Tracey Warr (1958- ) was born in London and lives in the UK and France. Her first historical novel, Almodis the Peaceweaver (Impress, 2011) is set in 11th century France and Spain and is a fictionalised account of the true story of the Occitan female lord, Almodis de la Marche, who was Countess of Toulouse and Barcelona. It was shortlisted for the Impress Prize for New Fiction and the Rome Film Festival Books Initiative and won a Santander Research Award. Her second novel, The Viking Hostage, set in 10th century France and Wales, was published by Impress Books in 2014 and topped the Amazon Australia charts. Her Conquest trilogy, Daughter of the Last King, The Drowned Court, and The Anarchy recount the story of a Welsh noblewoman caught up in the struggle between the Welsh and the Normans in the 12th century. She was awarded a Literature Wales Writers Bursary. Her writing is a weave of researched history and imagined stories in the gaps in history.

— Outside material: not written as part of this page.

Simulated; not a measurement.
{"formula": "Ni7ZnP2", "space_group": "I4/mmm", "property": "optical response and colour of a metal", "method": {"name": "r²SCAN", "program": "dft", "known_error": "In our tests on 21 metals, its reflectance near 633 nm missed the measured one by 4 percentage points in the median, but by 19 to 28 in copper, TiN and AuAl₂, and in an earlier test by 38 in VN."}, "notes": ["The spectrum is that of independent particles, without local fields or spin–orbit coupling. The free electrons' damping isn't calculated, but taken as 0.1 eV. The transitions between bands are smeared by 0.1 eV, and their lifetimes, which would smooth peaks and dips, are left out.", "A reflectance is a flat surface's at normal incidence, and the colour is that of its mirror reflection in daylight. They and ε are means over polarisations. The film is free-standing and has that mean ε, and the sunlight is AM1.5G. The sphere is far smaller than the wavelength, and a value for a range is a mean over photon energy.", "The lowest plasmon is taken as the first energy at which ε₁ rises through zero with an ε₂ under 2, or under 5 if that zero is sharp. The strongest peak of energy loss can lie far higher. Over 8 eV ε₁ often grazes zero, so the plasmon can be many eV wide, and another zero could have counted. Its energy hasn't been tested against measurement."], "structure": {"cell": {"a": 3.606, "c": 17.512}, "sites": [["Ni", "2a", 0, 0, 0], ["Ni", "4d", 0, 0.5, 0.25], ["Ni", "8g", 0, 0.5, 0.101], ["Zn", "2b", 0, 0, 0.5], ["P", "4e", 0, 0, 0.1714]], "relaxed_in": "r²SCAN", "starting_structure": "a calculated one from the Alexandria database"}, "values": {"unscreened_plasma_energy_of_free_electrons_eV": 4.09, "least_unscreened_plasma_energy_over_polarisations_eV": 3.9, "polarisation_of_plasmon_and_onset": "along c", "lowest_plasmon_eV": 18.26, "interband_onset_eV": null, "reflectance_percent": {"450 nm": 54, "550 nm": 58, "633 nm": 59, "650 nm": 60}, "permittivity_at_633_nm": {"ε1": -5.4, "ε2": 19}, "interband_ε2": {"0.5 eV": 60, "0.75 eV": 55, "1 eV": 49, "1.25 eV": 37, "1.5 eV": 26, "2 eV": 19, "3 eV": 11, "5 eV": 5.2}, "plasmonic_quality_−ε1/ε2_at_633_nm": 0.29, "colour_CIELAB": {"L*": 81, "a*": 0, "b*": 4, "C*": 4}, "sunlight_absorbed_by_an_opaque_piece_percent": 37, "daylight_through_a_10_nm_film_percent": 25, "width_of_hyperbolic_range_eV": 0.0, "absorption_of_a_small_sphere_in_water_um2_per_um3": {"400 to 700 nm": 18, "700 to 1350 nm": 4.6}, "mean_interband_ε2_from_800_to_2500_nm": 44}, "ground_state": {"method": "r²SCAN", "program": "dft", "energy_above_hull_meV_per_atom": 21, "magnetic_order": "none"}, "notes_on_the_results": {"notes": ["The free electrons' plasma energy is 4.09 eV (3.9 across c and 4.4 along c). The plasmon is given for light polarised along c, where the crystal conducts best. That polarisation's ε₁ first rises through zero at 0.68 eV, but with an ε₂ of 43 that is too damped to count as a plasmon. The lowest zero that is sharp, or has little loss, is the plasmon at 18.26 eV.", "Up to 8 eV, the mean ε₂ of the transitions between bands has a local peak of 5.8 at 5.9 eV. For light polarised along c, the ε₂ of the transitions between bands is already over 1 at 0.3 eV, the lowest energy that is looked at, so no onset is given. A clear window, in which it stays under 1 just above the plasmon, is looked for only where the plasmon lies under 5 eV.", "At 633 nm, depending on the polarisation, it reflects 56% across c and 66% along c, a contrast of 10 points.", "The absorption of a small sphere of it in water has no strong, clear peak between 0.5 and 5 eV, but rises to 77 μm² per μm³ by 5 eV. The sphere's plasmon needs ε₁ near −3.5 and a small ε₂.", "From 7.32 eV to 7.68 eV, ε₁ is negative for one polarisation and positive for another, and that is the widest of several such stretches. But to count as hyperbolic it has to be larger in size than ε₂ in both, and no such range is 0.05 eV wide. Within that stretch it comes nearest at 7.53 eV, where ε is −0.10 + 5.3i across c and 0.11 + 5.6i along c."]}, "run_times": {"this_property": ["r²SCAN single point with independent-particle optics (10 atoms, 576 k-points, 149 bands, k·p interpolation between the k-points): 1.8 min on 4 vCPUs (AMD EPYC)."]}}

Tracey Warr studied English at University of Hull and Oxford University, gaining a BA (Hons) and MPhil. She worked at the Arts Council, Institute of Contemporary Arts, Chatto & Windus Publishers, and edited Poetry Review magazine with Mick Imlah. She also publishes art writing on contemporary artists, and in 2016 she published a future fiction novella, Meanda, in English and French, as part of the art project, Exoplanet Lot. She recently published a series of three books, The Water Age, which are future fiction and art and writing workshop books - one for adults and one for children - on the topic of water in the future. She gained a PhD in Art History in 2007 and was Guest Professor at Bauhaus University and Senior Lecturer at Oxford Brookes University and Dartington College of Arts. Her published books on contemporary art include The Artist’s Body (Phaidon, 2000), Remote Performances in Nature and Architecture (Routledge, 2015) and The Midden (Garret, 2018). She gained an MA in Creative Writing at University of Wales Trinity St David in 2011. She is Head of Research at Dartington Trust and teaches on MA Poetics of Imagination for Dartington Arts School.